Deploying to AWS

Metaflow comes bundled with first class support for various services on AWS. This guide gives a walk-through of how to configure Metaflow in your own AWS account.

To get Metaflow up and running in your AWS account, configuration needs to be instrumented for :

Service

AWS

Datastore

S3

Compute

Batch

Metadata

Metaflow Metadata Service / RDS

You can mix and match these services, Metaflow places no requirements that all of these be stood up. Currently, the only limitation Metaflow places is that S3 as Datastore be configured if you intend to use AWS Batch as your Compute service. The following sections walk you through how to stand up these services and configure Metaflow to use them as well as a CloudFormation template to automate this process:

Datastore: S3

Metaflow stores all data artifacts, code packages and library dependencies in S3. Minimally, you need to create at least one S3 bucket to store these objects.

METAFLOW_DATASTORE_SYSROOT_S3 [Required]

S3 bucket and prefix used by Metaflow to store data artifacts and code packages.

METAFLOW_DATATOOLS_S3ROOT [Optional]

S3 bucket and prefix used by metaflow.S3 to store data objects. Defaults to $METAFLOW_DATASTORE_SYSROOT_S3/data.

METAFLOW_CONDA_PACKAGE_S3ROOT [Optional]

S3 bucket and prefix used by Metaflow to store conda packages. Defaults to $METAFLOW_DATASTORE_SYSROOT_S3/conda.

METAFLOW_S3_ENDPOINT_URL [Optional]

Allows you to specify the endpoint_url parameter for Boto (see here).

Compute: Batch

To orchestrate compute on Batch, you need to minimally create a Compute Environment, a Job Queue and an IAM role that allows the Batch container to access your S3 bucket (ListBucket, PutObject, GetObject, DeleteObject) as well as any other AWS services your user code might interface with (e.g, allowing PassRole privileges to sagemaker services).

METAFLOW_BATCH_JOB_QUEUE [Required]

Batch job queue for Metaflow to place jobs on.

METAFLOW_ECS_S3_ACCESS_IAM_ROLE [Required]

IAM role allowing Batch ECS tasks to access S3 and other AWS services.

METAFLOW_BATCH_CONTAINER_IMAGE [Optional]

Default Docker container image to execute Batch tasks on. Defaults to Python image corresponding to the major.minor version of the Python interpreter running the flow.

METAFLOW_BATCH_CONTAINER_REGISTRY [Optional]

Default Docker container registry to pull container images from. Defaults to docker hub.

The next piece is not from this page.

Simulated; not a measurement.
{"formula": "Ag3TaTe2Se2", "space_group": "Cmm2", "property": "band gap", "method": {"name": "HSE06, without phonons or spin–orbit coupling, but for the values that name the coupling", "program": "dft", "known_error": "In our tests on nine compounds of Cu with an early transition metal, HSE06 was usually too wide, by 0.3 eV on average, and in two such oxides of Ag it was within 0.25."}, "notes": ["HSE06's band edges were sought on its k-mesh, at points where the ground state's bands lie at or near their edges, and where its own levels pointed to a narrower gap. So a place that symmetry doesn't fix is usually taken from those bands, and is only rough.", "The change that spin–orbit coupling makes to the gap is from HSE06 made self-consistent with it.", "Coordinates of k are in the reciprocal axes of the conventional cell."], "structure": {"cell": {"a": 8.58, "b": 9.116, "c": 6.233}, "sites": [["Ag", "2a", 0, 0, 0], ["Ag", "4c", 0.25, 0.25, 0.4907], ["Ta", "2a", 0, 0, 0.4968], ["Te", "4d", 0.26, 0, 0.2484], ["Se", "4e", 0, 0.2191, 0.7258]], "relaxed_in": "r²SCAN+rVV10", "starting_structure": "a calculated one, made by putting other elements into a structure from the Materials Project or the Crystallography Open Database and relaxing it with the learned potential PET-OMat"}, "values": {"band_gap_eV": 1.97, "gap_type": "indirect", "valence_top_at": "zone-boundary point k = (0, 1, 0.5)", "conduction_bottom_at": "zone-boundary point k = (0, 0, 0.5)", "least_direct_gap_eV": 2.49, "least_direct_gap_at": "near k = (0, 1, 0.21)", "band_gap_with_spin_orbit_eV": 1.88, "least_direct_gap_with_spin_orbit_eV": 2.42}, "ground_state": {"method": "r²SCAN+rVV10", "program": "dft", "energy_above_hull_meV_per_atom": 73, "band_gap_eV": 1.46, "band_gap_with_spin_orbit_eV": 1.39, "magnetic_order": "none"}, "run_times": {"this_property": ["HSE06 single point with band energies, 2 runs (8 atoms): 16 s (3×3×3 k-mesh, bands at 3 k-points) and 49 s (105 k-points, bands at 8 k-points) on 16 vCPUs (AMD EPYC).", "HSE06+SOC single point with band energies (8 atoms, 3×3×3 k-mesh, bands at 3 k-points): 3.5 min on 16 vCPUs (AMD EPYC).", "Together these used 73 vCPU-minutes."]}}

Metadata: Metaflow Service

The metaflow service is a simple aiohttp service on top of an RDS instance. To set it up, follow these steps:

Create VPC

1. Launch VPC Wizard.
2. Create a VPC with Single Public Subnet. Note the ID for subsequent steps.
3. Go to Subnets and create a second Subnet.
4. Add to the Route Table

Create Security Groups

Select EC2 from services

Navigate to Security Groups from left pane

Select vpc that was created in the previous step from drop down

Create ECS Security Group

This security group will allow inbound api access to metadata service

Add rule to make port 8080 accessible

Record ecs security group id for use in next step

Create RDS security group

Create another security group within same vpc. This group will be used to allow postgres access from ECS (i.e. allow the metadata service to read from the DB)

Add rule to make port 5432 accessible (type postgres) and attach to ECS security group

Create RDS

Note: Currently we only support Postgres as the backend DB

1. Create DB Subnet Group
2. Create RDS instance

under "Additional connectivity configuration" add the security group that was previously created (ECS -> 5432)

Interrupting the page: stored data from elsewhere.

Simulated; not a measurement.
{"formula": "YFe2GaC", "space_group": "Cmcm", "property": "magnetic moments under pressure", "method": {"name": "r²SCAN, from cells of slightly less and more volume with the shape and atoms relaxed, at 0 K", "program": "dft", "known_error": "In our tests of r²SCAN on three strongly magnetic metals, the net moment's fall with pressure was within 12% of the measured one in two of them, but three times too small in YFe₂, and in 29 crystals whose d ln m/d ln V was 1 or more, another meta-GGA found no magnetic order in half, and typically differed by a factor of two in the rest."}, "notes": ["The remaining notes are on the crystal's structure and ground state.", "r²SCAN puts the magnetic metals Cr, Fe and Co too low in energy beside many of their compounds, so one that has been made can seem unstable, most of all where that element is among its competing phases.", "r²SCAN can give a metal moments that are too large, or that the real one lacks, and can choose the wrong order."], "values": {"log_moment_slope_with_log_volume": 1.25, "hydrostatic_bulk_modulus_GPa": 126}, "structure": {"cell": {"a": 3.642, "b": 10.804, "c": 7.271}, "sites": [["Y", "4c", 0, 0.4621, 0.25], ["Fe", "8f", 0, 0.1653, 0.054], ["Ga", "4c", 0, 0.7371, 0.25], ["C", "4a", 0, 0, 0]], "relaxed_in": "r²SCAN", "starting_structure": "a calculated one, made by putting other elements into a structure from the Materials Project or the Crystallography Open Database and relaxing it with the learned potential PET-OMat"}, "ground_state": {"method": "r²SCAN", "program": "dft", "energy_above_hull_meV_per_atom": 54, "magnetic_order": "antiferromagnetic"}, "notes_on_the_results": {"notes": ["With 2% less and more volume (steps of 0.02 in ln V), and the shape and atoms relaxed, in the same magnetic order, the pressure changes by +2.65 and −2.40 GPa, which is a bulk modulus of 126 GPa. Each 1% of volume changes a by 0.33%, b by 0.39% and c by 0.28%.", "The integral of the spin density's size, which is 1.07 μB per atom, changes by −2.51% when squeezed and by +2.50% when stretched, so d ln m/d ln V is 1.25."]}, "run_times": {"this_property": ["r²SCAN relaxation in a fixed cell, 8 runs (20 atoms, 300 k-points, spin-polarised): from 34 s (1 step) to 85 s (4 steps) on 16 vCPUs (Intel Xeon), summing to 7.9 min."]}}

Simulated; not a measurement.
{"formula": "Nb6FeRu5", "space_group": "C2/m", "property": "altermagnetism and spin splitting", "method": {"name": "r²SCAN", "program": "dft", "known_error": "Its classing of a given order agreed with a second analysis for all 137 antiferromagnets in our tests, so it is as sure as the calculated order and structure."}, "notes": ["In the calculated order, spins are opposed in all of the Fe–Fe pairs at 4.43 Å and in none at 6.28 Å. The real crystal's pattern can be another.", "The remaining notes are on the crystal's structure and ground state.", "The crystal's structure is within 0.1 Å of space group Immm.", "r²SCAN puts the magnetic metals Cr, Fe and Co too low in energy beside many of their compounds, so one that has been made can seem unstable, most of all where that element is among its competing phases.", "r²SCAN can give a metal moments that are too large, or that the real one lacks, and can choose the wrong order."], "caution": "The crystal's structure or ground state is in some doubt; see the notes after the results.", "structure": {"cell": {"a": 14.159, "b": 6.275, "c": 4.429, "beta": 107.91}, "sites": [["Nb", "4g", 0, 0.2377, 0], ["Nb", "8j", 0.1611, 0.2439, 0.6627], ["Fe", "2c", 0, 0, 0.5], ["Ru", "2d", 0, 0.5, 0.5], ["Ru", "4i", 0.1773, 0, 0.1809], ["Ru", "4i", 0.3337, 0, 0.8332]], "relaxed_in": "r²SCAN", "starting_structure": "a calculated one from the Alexandria database"}, "values": {"is_altermagnet": false, "largest_spin_moment_within_a_sphere_μB": 2.28}, "ground_state": {"method": "r²SCAN", "program": "dft", "energy_above_hull_meV_per_atom": 65, "magnetic_order": "antiferromagnetic", "kind_of_order_is_decided_in_this_method": false}, "notes_on_the_results": {"notes": ["It isn't an altermagnet, since a translation takes one spin's atoms to the other's, which makes the two spins' bands the same at every k-point. None of the orders that were searched is one.", "The remaining notes are on the crystal's structure and ground state.", "The magnetic order is undecided, since the lowest states are too close to rank with confidence."]}}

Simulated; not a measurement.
{"formula": "Na3PdAs3", "space_group": "C2/m", "property": "orbital make-up of the electronic states", "method": {"name": "r²SCAN, with Löwdin's projections of the states", "program": "our DFT code", "known_error": "In our tests on 61 crystals, our DFT code and VASP agreed within 0.05 eV on a centre and 1 point on a share nine times in ten, but another choice of orbitals often changes a share by 10 to 60% of itself, and typically moves a centre by 0.1 eV, or by 0.3 for an early metal's d and 0.7 for a metal's p."}, "notes": ["Our DFT code projects the states on free atoms' orbitals, made orthogonal by Löwdin's method, and our own script averages over energy, so counts and shares are approximate.", "A shell's centre is the mean energy of the middle 80% of its filled states, over all its element's atoms, and its marks are the means around their 10% and 90% points. Its count includes its share of the bonds, so a formally empty shell has one too.", "Energies are from the Fermi level, and states are counted down to −12 eV, or −17 for As 4s and As 4p. A shell may have gaps between its marks, so its centre is a mean and needn't be a level. Weight in a distant band can pull a mark far out, and the centre too.", "Densities of states are of both spins, and are converged to about 5%, except beside narrow peaks and in dips. Those at the Fermi level are averaged over about 0.1 eV, so beside a steep edge they take in its tail.", "The rest of the states lies in shells that aren't named, such as most elements' outer s, or in no orbital, as between the atoms. Most metals' empty p shells aren't projected on, so their neighbours' counts and shares take in part of that weight."], "structure": {"cell": {"a": 10.569, "b": 4.431, "c": 13.506, "beta": 110.82}, "sites": [["Na", "4i", 0.0225, 0, 0.3722], ["Na", "4i", 0.1016, 0, 0.9189], ["Na", "4i", 0.2441, 0, 0.2279], ["Pd", "4i", 0.2532, 0, 0.5924], ["As", "4i", 0.3756, 0, 0.4602], ["As", "4i", 0.3929, 0, 0.9235], ["As", "4i", 0.4581, 0, 0.7668]], "relaxed_in": "r²SCAN", "starting_structure": "a calculated one from the Alexandria database"}, "values": {"filled_shells": {"Pd 4d": {"electrons_per_atom": 9.3, "centre_eV": -3.03, "lower_mark_eV": -4.5, "upper_mark_eV": -1.3}, "As 4s": {"electrons_per_atom": 1.7, "centre_eV": -10.97, "lower_mark_eV": -13.1, "upper_mark_eV": -6.2}, "As 4p": {"electrons_per_atom": 3.8, "centre_eV": -3.02, "lower_mark_eV": -5.9, "upper_mark_eV": -0.7}}, "states_at_the_fermi_level_per_eV_per_atom": 0.3, "mean_states_per_eV_per_atom_in_ranges_from_the_fermi_level": {"−1.5 to 0 eV": 0.42, "−0.3 to 0 eV": 0.33, "0 to 0.3 eV": 0.28, "0 to 1.5 eV": 0.2}, "shares_at_the_fermi_level_percent": {"As 4p": 69, "Pd 4d": 21, "As 4s": 3, "the rest": 7}, "states_at_the_fermi_level_per_eV_per_atom_of_its_element": {"Pd 4d": 0.44, "As 4s": 0.019, "As 4p": 0.49}}, "ground_state": {"method": "r²SCAN", "program": "our DFT code", "energy_above_hull_meV_per_atom": 43, "magnetic_order": "none"}, "notes_on_the_results": {"notes": ["Within 1.5 eV of the Fermi level the density of states, per eV and atom and averaged over about 0.1 eV, is highest (0.62) at −1.35 eV. Within 1.5 eV of the Fermi level it is lowest (0.13) at +1.25 eV."]}, "run_times": {"this_property": ["Our DFT code, r²SCAN single point with density of states (14 atoms, 9×9×9 k-mesh, 16×16×16 k-mesh for the density of states): 4.3 min on 16 vCPUs (Intel Xeon)."]}}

Finally under "Additional Configuration" at the bottom of the page. Configure the initial database name. By default the Metadata Service expects the db name to be "metaflow". Although this is configurable via environment variables.

Create ECS Service Cluster

1. Set up a cluster using Fargate

Set up ECS Task Definition

1. Use Fargate template for Task definition

2. Note the environment variables needed.

Create Metaflow Service

1. Navigate to ECS in console, select Create from Services tab and select Task Definition created previously.

Note: Be sure to select security group created in previous step (0.0.0.0/0 -> 8080)

2. Select VPC created previously and add both the Subnets created previously as well. Optionally configure a LoadBalancer if needed.
3. Choose Autoscaling if needed.
4. Review and Confirm.

METAFLOW_SERVICE_URL [Required]

URL to the Metaflow service.

CloudFormation Template

We understand that setting up these services manually and getting all the permissions right can be complicated at times; that is why we bundle in a CloudFormation template to automate setting up these services on AWS. This template can be used both within CloudFormation as well as ServiceCatalog for provisioning resources.

Configuring Metaflow

Metaflow can be configured via CLI :

metaflow configure aws

Additionally, any of the specified configuration parameters can be overridden by specifying them as environment variables.